Peter, an apostle of Jesus Christ, to God’s elect, exiles, scattered throughout the provinces of Pontus, Galatia, Cappadocia, Asia and Bithynia.
Peter had been a failure, but Jesus made him into a pastoral leader. In this letter, Peter writes to Christians who needed encouragement, just as Jesus had encouraged him in the past (Matthew 16:18). Many believers had been scattered because of persecution; living as refugees away from home and family, adjusting to a different Christless culture in, what is now, Northern Turkey. Although they were scattered, they were not abandoned: although they might not feel ‘at home’ where they lived, they still belonged to God, part of His family and precious to Him.
Peter starts by explaining that they can trust what he says – because he is an accredited apostle of Jesus Christ. Jesus personally commissioned him to be one of the ‘founding apostles’ – to go in Christ’s Name to teach the truth about Jesus and help lead the church (Matthew 28:19-20). Previously, however, Peter often misunderstood Jesus, made some big mistakes (Matthew 16:21-23), and catastrophically denied that he even knew Jesus (Matthew 26:69-75) . But, after the resurrection, Jesus reassured Peter of His loving forgiveness and recommissioned him to feed the church with truth (John 21:15-19).
Peter understood the pressure of isolation, failure and persecution; but also, the grace of Christ to forgive and restore him. So, he also wanted to reassure the scattered believers that that they were God’s chosen people who were very special to Him. That encouraging truth is one of the themes of this letter (1 Peter 1:1; 1:3; 2:4; 2:9). And as Christ’s representatives in their towns and workplaces, they were encouraged to know His calling to announce the gospel of grace and forgiveness (1 Peter 2:9-10), and to live in such a way that validated the gospel (1 Peter 2:11-12).
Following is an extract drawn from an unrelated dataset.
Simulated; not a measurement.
{"conductor": "Cu (fcc)", "boundary": "Σ15 (5-12)[11-2] symmetric tilt boundary", "disorientation_deg": 48.2, "series": ["The resistance of grain boundaries in Cu (fcc): symmetric tilt about [11-2]", "The resistance of the Σ15 (5-12)[11-2] symmetric tilt boundary in cubic conductors"], "method": "Landauer transmission at zero bias between two semi-infinite perfect crystals, from plane-wave PAW DFT in our DFT code, in r²SCAN, PBEsol and LAK (the meta-GGA of Lebeda, Aschebrock and Kümmel), all on one structure. The junction's potential comes from a slab of 147 atoms, with about 15 Å or more of each crystal, k-points that span 38 Å or more, a Gaussian smearing of 0.1 eV and no search for lower electronic states. The program then solved that slab again with Fermi–Dirac occupations at 300 K, on k-points that it chose for an error of 1% in the resistance (206 inequivalent ones in r²SCAN, where the table of runs counts the first run's). Each crystal's potential comes from a bulk run of its own. The plane waves fade out smoothly around 450 eV in r²SCAN, 360 eV in PBEsol and 570 eV in LAK. The conductance per area, G, is averaged over the electrons' energies at 300 K, with the atoms at rest, and is summed over 1,984 inequivalent k-points in r²SCAN, which the program refined. With G₁ and G₂ the perfect crystals' ballistic conductances, the specific resistance is 1/G − (1/G₁ + 1/G₂)/2, a formula that takes the arriving electrons' directions to be randomised. 1 fΩ m² is 10⁻¹⁵ Ω m².", "structure_found_by": "The clean boundary is flat, ordered and at 0 K. 695 trials on interatomic potentials, ranked by the learned potential PET-MAD, proposed its forms. r²SCAN relaxed the best in a periodic bicrystal, whose boundaries are about 12 Å apart, and this is the lowest that ended soundly, or the simplest that ties with it. It was then set between two perfect crystals at r²SCAN's lattice, which were held at the offset of that bicrystal's grains, and r²SCAN relaxed the 18 Å between them again, in a slab with about 7 Å or more of each.", "tests": "On 15 ordered grain boundaries in 11 conductors, 25 Å of each crystal in the slab changed the resistance by at most 0.5%. We also tested leaving out the program's second, refined self-consistent run. After a Gaussian smearing of 0.1 eV, that changed the resistance by about 1% at most in 15 boundaries of elemental metals, but by 5.5% in copper's coherent twin, which reflects only 3%, and by up to 10% in compounds. With Fermi–Dirac occupations at 300 K and k-points that span 57 Å, it changed by at most 2.5% in 18 small boundaries of six compounds, which include that worst one. Relaxing a region about 10 Å thicker around each of those boundaries changed its resistance by at most 2%. As a second code, SIESTA with TBtrans repeated 103 of our smaller ordered boundaries in PBEsol, on the same structures and by the same formula. Of those, 45 had a guest, and 86 were drawn at random. It gave no result on 1 more. It hadn't finished 12 more. Our DFT code's whole resistance differed from SIESTA's by a median 1.3%, and by at most 20%.", "lab_check": "This method missed its lab check. As a share of what measured polycrystals show for each boundary crossed, which is itself uncertain by up to twofold, the median resistance of clean coincidence boundaries was about 90% in Al, 20% in Cu and 20% in Ni. Against less certain measurements it was about 50% in Au and 80% in Mo. Aluminium's coherent twin resisted 9 times as much as in its one measurement, in each of two programs. Earlier studies by this method missed too, as real boundaries in bulk metals resisted more than the calculated ones.", "results": {"r²SCAN": {"specific_resistance_fOhm_m2": 0.128, "conductance_per_fOhm_m2": 0.9968, "perfect_crystal's_ballistic_conductance_per_fOhm_m2": 1.14, "percent_of_channels_reflected": 12.8, "program's_estimate_of_the_k_sum's_error_in_the_conductance_percent": 0.3}, "PBEsol": {"specific_resistance_fOhm_m2": 0.127, "conductance_per_fOhm_m2": 0.9998, "perfect_crystal's_ballistic_conductance_per_fOhm_m2": 1.15, "percent_of_channels_reflected": 12.7, "program's_estimate_of_the_k_sum's_error_in_the_conductance_percent": 0.3}, "LAK": {"specific_resistance_fOhm_m2": 0.132, "conductance_per_fOhm_m2": 0.9907, "perfect_crystal's_ballistic_conductance_per_fOhm_m2": 1.14, "percent_of_channels_reflected": 13.1, "program's_estimate_of_the_k_sum's_error_in_the_conductance_percent": 0.3}}, "range_across_methods_as_percent_of_their_mean": 3.9, "resistivity_that_one_such_boundary_across_a_line_every_10_nm_would_add_uOhm_cm": {"r²SCAN": 1.28, "PBEsol": 1.27, "LAK": 1.32}, "the_boundary": {"about": "In r²SCAN, for the clean boundary in the periodic bicrystal. A bond joins atoms within 3.05 Å. An atom is disturbed if its neighbours lie, as a root mean square, over a tenth of the shortest bond from their places in either grain.", "lattice_constants_A": [3.576, 3.576, 3.576], "energy_J_m2": 0.945, "excess_volume_A3_per_A2": 0.31, "repeat's_area_A2": 35.0, "the_boundary's_plane_is": "a mirror", "disturbed_atoms_per_nm2": 31.4, "net_bonds_missing_per_nm2": 14.3, "shortest_distances_A": {"bicrystal": {"Cu–Cu": 2.24}, "bulk": {"Cu–Cu": 2.53}}}, "its_electrons": {"method": "r²SCAN", "percent_reflected_at_0.15_eV_below_the_Fermi_level_at_it_and_0.15_eV_above": [12, 13, 14], "least_and_most_Bader_charge_e": {"between_the_crystals": {"Cu": [-0.05, 0.08]}, "in_the_lower_crystal": {"Cu": 0.0}}}, "structure": {"repeat_in_the_plane_A": [[4.3793, 0.0, 0.0], [0.0, 7.9954, 0.0]], "lower_crystal": {"fills_the_heights_below_A": 3.257, "vectors_A": [[-4.3793, 0.0, 0.0], [0.0, -7.9954, 0.0], [-0.7299, 2.3986, 0.3264]], "atoms_A": [["Cu", 2.555, 6.796, 6.031]]}, "atoms_between_A": [["Cu", 4.013, 3.598, 3.414], ["Cu", 3.283, 5.998, 3.747], ["Cu", 2.556, 0.397, 4.073], ["Cu", 1.822, 2.8, 4.398], ["Cu", 1.092, 5.199, 4.721], ["Cu", 0.37, 7.596, 5.054], ["Cu", 4.014, 2.003, 5.372], ["Cu", 3.273, 4.4, 5.7], ["Cu", 2.56, 6.796, 6.043], ["Cu", 1.831, 1.206, 6.355], ["Cu", 1.077, 3.6, 6.681], ["Cu", 0.373, 5.982, 7.002], ["Cu", 4.035, 0.418, 7.325], ["Cu", 3.262, 2.813, 7.658], ["Cu", 2.535, 5.169, 8.011], ["Cu", 1.86, 7.621, 8.322], ["Cu", 1.092, 2.031, 8.642], ["Cu", 0.321, 4.343, 9.0], ["Cu", 4.062, 6.785, 9.203], ["Cu", 3.307, 1.298, 9.598], ["Cu", 2.48, 3.542, 10.098], ["Cu", 1.807, 5.96, 10.234], ["Cu", 1.117, 0.524, 10.584], ["Cu", 0.292, 2.785, 11.136], ["Cu", 3.99, 5.198, 11.197], ["Cu", 3.283, 7.628, 11.268], ["Cu", 1.823, 4.425, 12.389], ["Cu", 1.088, 6.881, 12.389], ["Cu", 2.488, 1.902, 12.389], ["Cu", 3.283, 7.628, 13.51], ["Cu", 3.99, 5.198, 13.581], ["Cu", 0.292, 2.785, 13.641], ["Cu", 1.117, 0.524, 14.194], ["Cu", 1.807, 5.96, 14.543], ["Cu", 2.48, 3.542, 14.68], ["Cu", 3.307, 1.298, 15.18], ["Cu", 4.062, 6.785, 15.574], ["Cu", 0.321, 4.343, 15.778], ["Cu", 1.092, 2.031, 16.136], ["Cu", 1.86, 7.621, 16.456], ["Cu", 2.535, 5.169, 16.767], ["Cu", 3.262, 2.813, 17.12], ["Cu", 4.035, 0.418, 17.452], ["Cu", 0.373, 5.982, 17.776], ["Cu", 1.077, 3.6, 18.097], ["Cu", 1.831, 1.206, 18.423], ["Cu", 2.56, 6.796, 18.735], ["Cu", 3.273, 4.4, 19.078], ["Cu", 4.014, 2.003, 19.406], ["Cu", 0.37, 7.596, 19.724], ["Cu", 1.092, 5.199, 20.057], ["Cu", 1.822, 2.8, 20.38], ["Cu", 2.556, 0.397, 20.704], ["Cu", 3.283, 5.998, 21.031], ["Cu", 4.013, 3.598, 21.364]], "upper_crystal": {"fills_the_heights_above_A": 21.521, "vectors_A": [[4.3793, 0.0, 0.0], [0.0, 7.9954, 0.0], [0.7299, -2.3986, 0.3264]], "atoms_A": [["Cu", 1.825, 1.199, 18.42]]}}, "run_times": ["r²SCAN relaxation between two leads, in our DFT code (97 atoms): 10 s on one H200.", "r²SCAN transmission in our DFT code (147 atoms): 745 s on one H100.", "PBEsol transmission in our DFT code (147 atoms): 369 s on one H200.", "LAK transmission in our DFT code (147 atoms): 840 s on one H200."]}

In our age, with so many ‘spiritual voices’ around us, we also will go astray, misinterpreting the Old Testament and misunderstanding the gospel of what Jesus said and did. We need apostolic teaching (Acts 2:42) to define godly belief and behaviour. While family tradition and church cultures may be helpful, every generation must check what they believe against the Apostles’ teaching. A hunger to do this indicates spiritual health, like a baby who eagerly drinks its milk (2 Peter 2:2) . That is especially true when working away from home, feeling alone or experiencing opposition because you love Jesus. You may feel distant, but like Peter’s original letters, God has carefully arranged for His Word to reach you where you are – urging you to trust His love and stay close to Him, and teaching you how to live to please Him. Let this apostolic letter help you live confidently as His precious person, wherever you may be today. In that way you will be a light in a confused world where flickering lights promise what they can never fulfil, and darkness futilely threatens to extinguish eternal truth.Dear Lord God. Thank You for appointing Apostles with the authority to tell me what is true about Jesus. Please forgive me for the times I have listened to other supposedly spiritual voices, to my own desires and the world’s demands. Please give me a renewed hunger to be a good disciple of Jesus by eagerly learning what You have to teach me; and with Your Spirit’s help, grow in confidence to live and serve You as a Christian, even if others reject You. In Jesus’ Name. Amen.